On 10/22/2012 02:03 PM, Kingsley Idehen wrote:
On 10/22/12 7:26 AM, Ben Laurie wrote:
On 22 October 2012 11:59, Kingsley Idehen <[email protected]> wrote:
On 10/22/12 5:54 AM, Ben Laurie wrote:
Where we came in was me pointing out that if you disconnect your
identities by using multiple WebIDs, then you have a UI problem, and
since then the aim seems to have been to persuade us that multiple
WebIDs are not needed.
Multiple WebIDs (or any other cryptographically verifiable identifier) are a
must.

The issue of UI is inherently subjective. It can't be used to objectively
validate or invalidate Web-scale verifiable identifier systems such as
WebID or any other mechanism aimed at achieving the same goals.
Ultimately what matters is: do users use it correctly? This can be tested :-)

Note that it is necessary to test the cases where the website is evil,
too - something that's often conveniently missed out of user testing.
For example, its pretty obvious that OpenID fails horribly in this
case, so it tends not to get tested.

Okay.

Anyway, Henry, I, and a few others from the WebID IG (hopefully) are going
to knock up some demonstrations to show how this perceived UI/UX
inconvenience can be addressed.
Cool.

Okay, ball is in our court to now present a few implementations that address the UI/UX concerns.
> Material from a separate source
DFT-PBEsol predicts that NbPt12Ta3 (Fmm2) has a volume of 15 Å³ per atom.
PET-OMAD-S (machine-learned potential) gives LiAl5S4Se4 (P-42m) a volume of 22 Å³ per atom.
SevenNet-l3i5 (machine-learned potential) gives PPdTi (Pnma) a volume of 15 Å³ per atom.
PET-OMat-S (machine-learned potential) predicts that MgSe3SiTeTl2 (Cm) has a volume of 30 Å³ per atom.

{"compound": "CsTlTaSI₅", "space_group": "Imm2", "method": "DFT-PBEsol", "remark": "doubtful: the cell and its end members may not have kept one structure", "energy of mixing from Cs2TaSI5 and Tl2TaSI5 in the I4mm structure [meV/atom]": 2.306}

Quite relieved to have finally reached this point :-)

No, its not a UI/UX concern, although the UI experience of both identity on the Web and with WebID in particular is quite terrible, I agree.
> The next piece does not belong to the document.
According to DFT (PBE), a copper-on-iron substitution (CuFe) in FeNiSi4 [R-3m, #166] (site fraction 1/4) has an electronic density of states near the Fermi level (within about 0.4 eV) of 0.302 states/eV per atom.

According to DFT (r2SCAN), a (010)-oriented AgTeTl surface [Pnma, #62] (4.8 Å thick layer) has a surface energy σ of 0.26 J/m2.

My earlier concern was an information flow concern that causes the issue with linkability, which WebID shares to a large extent with other server-side information-flow. As stated earlier, as long as you trust the browser, BrowserID does ameliorate this. There is also this rather odd conflation of "linkability" of URIs with hypertext and URI-enabled Semantic Web data" and linkability as a privacy concern.

I do think many people agree stronger cryptographic credentials for authentication are a good thing, and BrowserID is based on this and OpenID Connect has (albeit not often used) options in this space. I would again, please suggest that the WebID community take on board comments in a polite manner and not cc mailing lists.